[PROBLEM]: Which file does the reply in the message about a pgpool patch say should be changed instead of pool_config.c?

[GIVEN TEXT]:
____
[Cced to pgpool-hackers]

Brian,

Thanks for your contribution. I will look into the code. Also I would
like to hear from pgpool hackers's opinion if any.

If possible, it would be great if you could generate patches (diff)
against CVS HEAD. Also you should change pool_config.l, rather than
pool_config.c. Another request is, please provide documentation. You
can modify doc/pgpool-en.html.
--
Tatsuo Ishii
SRA OSS, Inc. Japan
English: http://www.sraoss.co.jp/index_en.php
Japanese: http://www.sraoss.co.jp

> Tatsuo
> 
> 
> 
> I would like to contribibution of a patch of a code change to support a 
> config change for the killing of all child processes rather than waiting for 
> disconnect.  The description of the rational and the code chnage are below 
> and attached.  Please let me know if this can be contributed or even better 
> avoided all together some how.
____
[DATA]:
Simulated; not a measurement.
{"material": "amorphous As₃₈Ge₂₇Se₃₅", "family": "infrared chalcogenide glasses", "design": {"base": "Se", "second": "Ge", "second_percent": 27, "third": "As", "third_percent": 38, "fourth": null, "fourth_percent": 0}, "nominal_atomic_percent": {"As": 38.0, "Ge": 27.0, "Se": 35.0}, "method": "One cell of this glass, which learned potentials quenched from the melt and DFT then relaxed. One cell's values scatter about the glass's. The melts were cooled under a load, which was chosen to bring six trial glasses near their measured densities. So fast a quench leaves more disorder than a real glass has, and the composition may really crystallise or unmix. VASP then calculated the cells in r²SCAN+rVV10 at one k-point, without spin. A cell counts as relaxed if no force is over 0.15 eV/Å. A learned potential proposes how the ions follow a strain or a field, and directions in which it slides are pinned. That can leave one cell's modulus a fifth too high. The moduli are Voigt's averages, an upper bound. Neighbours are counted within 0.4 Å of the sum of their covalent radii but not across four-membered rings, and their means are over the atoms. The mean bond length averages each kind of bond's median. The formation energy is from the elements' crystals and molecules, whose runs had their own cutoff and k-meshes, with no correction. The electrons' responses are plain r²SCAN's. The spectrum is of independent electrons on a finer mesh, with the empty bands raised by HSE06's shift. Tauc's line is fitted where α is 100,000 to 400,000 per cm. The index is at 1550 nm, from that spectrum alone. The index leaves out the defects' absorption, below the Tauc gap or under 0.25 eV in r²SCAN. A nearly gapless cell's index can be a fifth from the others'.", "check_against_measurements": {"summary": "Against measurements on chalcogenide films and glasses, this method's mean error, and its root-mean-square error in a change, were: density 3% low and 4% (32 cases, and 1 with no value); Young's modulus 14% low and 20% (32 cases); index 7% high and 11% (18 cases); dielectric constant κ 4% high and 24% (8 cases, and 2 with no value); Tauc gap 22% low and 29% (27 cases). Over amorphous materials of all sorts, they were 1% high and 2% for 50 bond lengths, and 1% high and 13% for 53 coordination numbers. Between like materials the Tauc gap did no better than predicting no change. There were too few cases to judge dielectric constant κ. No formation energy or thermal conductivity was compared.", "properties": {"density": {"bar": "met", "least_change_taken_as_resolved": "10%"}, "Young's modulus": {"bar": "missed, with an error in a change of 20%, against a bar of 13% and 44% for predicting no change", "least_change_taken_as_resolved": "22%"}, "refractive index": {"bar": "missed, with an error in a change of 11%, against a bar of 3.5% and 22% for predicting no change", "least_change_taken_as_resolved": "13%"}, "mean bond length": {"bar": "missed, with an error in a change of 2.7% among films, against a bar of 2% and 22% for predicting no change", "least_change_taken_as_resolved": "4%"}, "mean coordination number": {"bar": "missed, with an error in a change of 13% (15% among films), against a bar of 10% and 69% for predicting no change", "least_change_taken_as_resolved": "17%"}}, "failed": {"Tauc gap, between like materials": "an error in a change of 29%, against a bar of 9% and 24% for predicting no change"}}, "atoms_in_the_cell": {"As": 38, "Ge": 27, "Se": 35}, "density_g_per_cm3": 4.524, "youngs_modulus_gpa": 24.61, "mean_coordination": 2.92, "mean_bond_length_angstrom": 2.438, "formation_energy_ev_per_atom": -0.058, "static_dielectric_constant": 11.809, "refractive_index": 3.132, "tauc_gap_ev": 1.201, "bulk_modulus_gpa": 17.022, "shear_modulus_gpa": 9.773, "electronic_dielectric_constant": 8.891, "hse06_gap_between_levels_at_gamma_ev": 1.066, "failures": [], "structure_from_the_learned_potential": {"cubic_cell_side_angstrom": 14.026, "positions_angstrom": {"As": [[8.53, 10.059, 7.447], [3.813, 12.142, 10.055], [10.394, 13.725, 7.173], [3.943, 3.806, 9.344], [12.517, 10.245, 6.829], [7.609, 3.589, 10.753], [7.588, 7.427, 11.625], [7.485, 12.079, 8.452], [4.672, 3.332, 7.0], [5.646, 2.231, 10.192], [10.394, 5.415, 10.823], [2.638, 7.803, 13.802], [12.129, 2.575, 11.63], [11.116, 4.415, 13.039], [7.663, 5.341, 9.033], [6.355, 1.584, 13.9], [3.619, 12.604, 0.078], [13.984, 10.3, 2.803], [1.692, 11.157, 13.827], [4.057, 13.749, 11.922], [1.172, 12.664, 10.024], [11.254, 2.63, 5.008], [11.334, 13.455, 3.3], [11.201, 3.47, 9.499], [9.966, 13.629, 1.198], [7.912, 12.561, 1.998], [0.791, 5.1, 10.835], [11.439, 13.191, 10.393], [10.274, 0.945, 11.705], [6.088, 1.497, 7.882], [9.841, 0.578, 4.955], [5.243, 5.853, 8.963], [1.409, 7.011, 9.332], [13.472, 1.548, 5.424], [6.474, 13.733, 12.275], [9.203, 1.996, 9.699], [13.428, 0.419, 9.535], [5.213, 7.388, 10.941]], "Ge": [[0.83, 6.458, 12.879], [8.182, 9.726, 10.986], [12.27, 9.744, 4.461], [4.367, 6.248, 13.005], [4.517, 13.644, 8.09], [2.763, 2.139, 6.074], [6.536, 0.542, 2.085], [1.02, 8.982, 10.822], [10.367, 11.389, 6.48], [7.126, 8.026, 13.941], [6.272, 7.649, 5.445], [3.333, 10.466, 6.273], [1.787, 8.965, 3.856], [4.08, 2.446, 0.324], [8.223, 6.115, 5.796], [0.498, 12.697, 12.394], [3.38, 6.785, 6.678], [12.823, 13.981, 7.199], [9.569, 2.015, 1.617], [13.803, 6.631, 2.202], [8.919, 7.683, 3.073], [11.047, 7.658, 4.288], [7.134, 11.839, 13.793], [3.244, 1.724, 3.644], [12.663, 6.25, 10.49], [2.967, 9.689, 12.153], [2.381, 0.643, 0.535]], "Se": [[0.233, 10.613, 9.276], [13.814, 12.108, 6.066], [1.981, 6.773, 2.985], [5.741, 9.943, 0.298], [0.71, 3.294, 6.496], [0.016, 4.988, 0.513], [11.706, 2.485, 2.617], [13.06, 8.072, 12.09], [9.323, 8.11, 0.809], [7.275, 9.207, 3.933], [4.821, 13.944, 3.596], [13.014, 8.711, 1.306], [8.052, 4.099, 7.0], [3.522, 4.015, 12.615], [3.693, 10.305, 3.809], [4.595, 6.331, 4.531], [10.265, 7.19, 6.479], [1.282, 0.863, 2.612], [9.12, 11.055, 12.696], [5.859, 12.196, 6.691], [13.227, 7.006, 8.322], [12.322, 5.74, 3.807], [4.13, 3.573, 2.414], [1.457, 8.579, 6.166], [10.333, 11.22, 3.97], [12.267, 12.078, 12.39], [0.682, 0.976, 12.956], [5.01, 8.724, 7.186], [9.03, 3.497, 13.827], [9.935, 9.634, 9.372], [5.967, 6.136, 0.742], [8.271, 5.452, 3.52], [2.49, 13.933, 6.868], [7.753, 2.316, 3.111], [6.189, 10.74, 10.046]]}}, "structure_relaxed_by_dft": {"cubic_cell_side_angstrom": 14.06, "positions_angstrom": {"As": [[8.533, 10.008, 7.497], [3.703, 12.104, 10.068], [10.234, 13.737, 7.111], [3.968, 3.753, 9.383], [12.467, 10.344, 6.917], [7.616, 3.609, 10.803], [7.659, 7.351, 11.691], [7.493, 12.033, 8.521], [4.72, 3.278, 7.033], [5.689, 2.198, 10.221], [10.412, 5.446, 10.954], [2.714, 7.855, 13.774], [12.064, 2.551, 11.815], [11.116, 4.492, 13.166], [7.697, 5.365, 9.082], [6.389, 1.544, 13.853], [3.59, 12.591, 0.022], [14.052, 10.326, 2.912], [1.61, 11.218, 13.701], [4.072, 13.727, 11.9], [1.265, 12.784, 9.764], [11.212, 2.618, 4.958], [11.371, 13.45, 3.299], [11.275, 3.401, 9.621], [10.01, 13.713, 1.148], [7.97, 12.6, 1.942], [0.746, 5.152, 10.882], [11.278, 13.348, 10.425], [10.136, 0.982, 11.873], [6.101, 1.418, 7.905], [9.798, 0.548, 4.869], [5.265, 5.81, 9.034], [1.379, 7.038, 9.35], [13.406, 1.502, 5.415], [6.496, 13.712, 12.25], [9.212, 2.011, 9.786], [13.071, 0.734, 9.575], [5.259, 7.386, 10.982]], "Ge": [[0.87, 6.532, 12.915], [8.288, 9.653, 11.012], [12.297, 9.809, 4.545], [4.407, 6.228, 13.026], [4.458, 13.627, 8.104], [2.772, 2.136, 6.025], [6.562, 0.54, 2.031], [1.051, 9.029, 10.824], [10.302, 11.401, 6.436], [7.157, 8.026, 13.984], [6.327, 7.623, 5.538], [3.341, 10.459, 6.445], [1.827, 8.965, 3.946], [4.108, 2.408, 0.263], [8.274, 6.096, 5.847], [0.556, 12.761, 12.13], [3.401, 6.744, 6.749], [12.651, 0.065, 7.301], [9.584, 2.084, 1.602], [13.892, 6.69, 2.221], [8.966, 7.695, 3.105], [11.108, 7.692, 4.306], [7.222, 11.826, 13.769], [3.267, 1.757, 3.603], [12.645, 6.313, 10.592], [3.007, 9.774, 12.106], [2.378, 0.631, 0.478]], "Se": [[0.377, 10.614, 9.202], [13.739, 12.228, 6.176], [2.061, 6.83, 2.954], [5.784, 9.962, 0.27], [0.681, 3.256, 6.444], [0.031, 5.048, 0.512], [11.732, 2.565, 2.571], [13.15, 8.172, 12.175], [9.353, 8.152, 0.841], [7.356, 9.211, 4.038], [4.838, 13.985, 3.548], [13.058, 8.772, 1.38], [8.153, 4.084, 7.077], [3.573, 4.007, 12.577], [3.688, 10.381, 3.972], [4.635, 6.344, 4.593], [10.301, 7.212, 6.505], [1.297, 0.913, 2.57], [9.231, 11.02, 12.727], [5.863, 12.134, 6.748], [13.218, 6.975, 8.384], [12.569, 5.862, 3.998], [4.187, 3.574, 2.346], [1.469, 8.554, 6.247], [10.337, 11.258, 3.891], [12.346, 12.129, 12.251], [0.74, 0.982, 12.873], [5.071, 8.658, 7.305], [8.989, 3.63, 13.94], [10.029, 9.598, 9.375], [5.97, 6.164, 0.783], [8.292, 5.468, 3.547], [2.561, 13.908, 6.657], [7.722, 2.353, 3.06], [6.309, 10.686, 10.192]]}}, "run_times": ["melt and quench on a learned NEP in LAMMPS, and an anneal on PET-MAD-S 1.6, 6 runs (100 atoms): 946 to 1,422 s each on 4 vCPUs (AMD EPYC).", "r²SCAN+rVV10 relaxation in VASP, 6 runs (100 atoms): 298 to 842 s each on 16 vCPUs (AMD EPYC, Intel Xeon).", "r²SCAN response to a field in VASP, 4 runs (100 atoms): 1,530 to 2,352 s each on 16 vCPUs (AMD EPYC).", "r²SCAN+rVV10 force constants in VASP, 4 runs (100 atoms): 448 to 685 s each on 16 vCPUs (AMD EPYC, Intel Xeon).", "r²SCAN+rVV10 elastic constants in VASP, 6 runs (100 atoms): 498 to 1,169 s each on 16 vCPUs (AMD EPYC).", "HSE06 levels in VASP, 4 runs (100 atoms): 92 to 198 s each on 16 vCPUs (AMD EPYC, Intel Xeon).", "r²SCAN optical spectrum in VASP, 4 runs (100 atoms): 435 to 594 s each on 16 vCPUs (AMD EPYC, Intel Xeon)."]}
____
[RESPONSE]: pool_config.l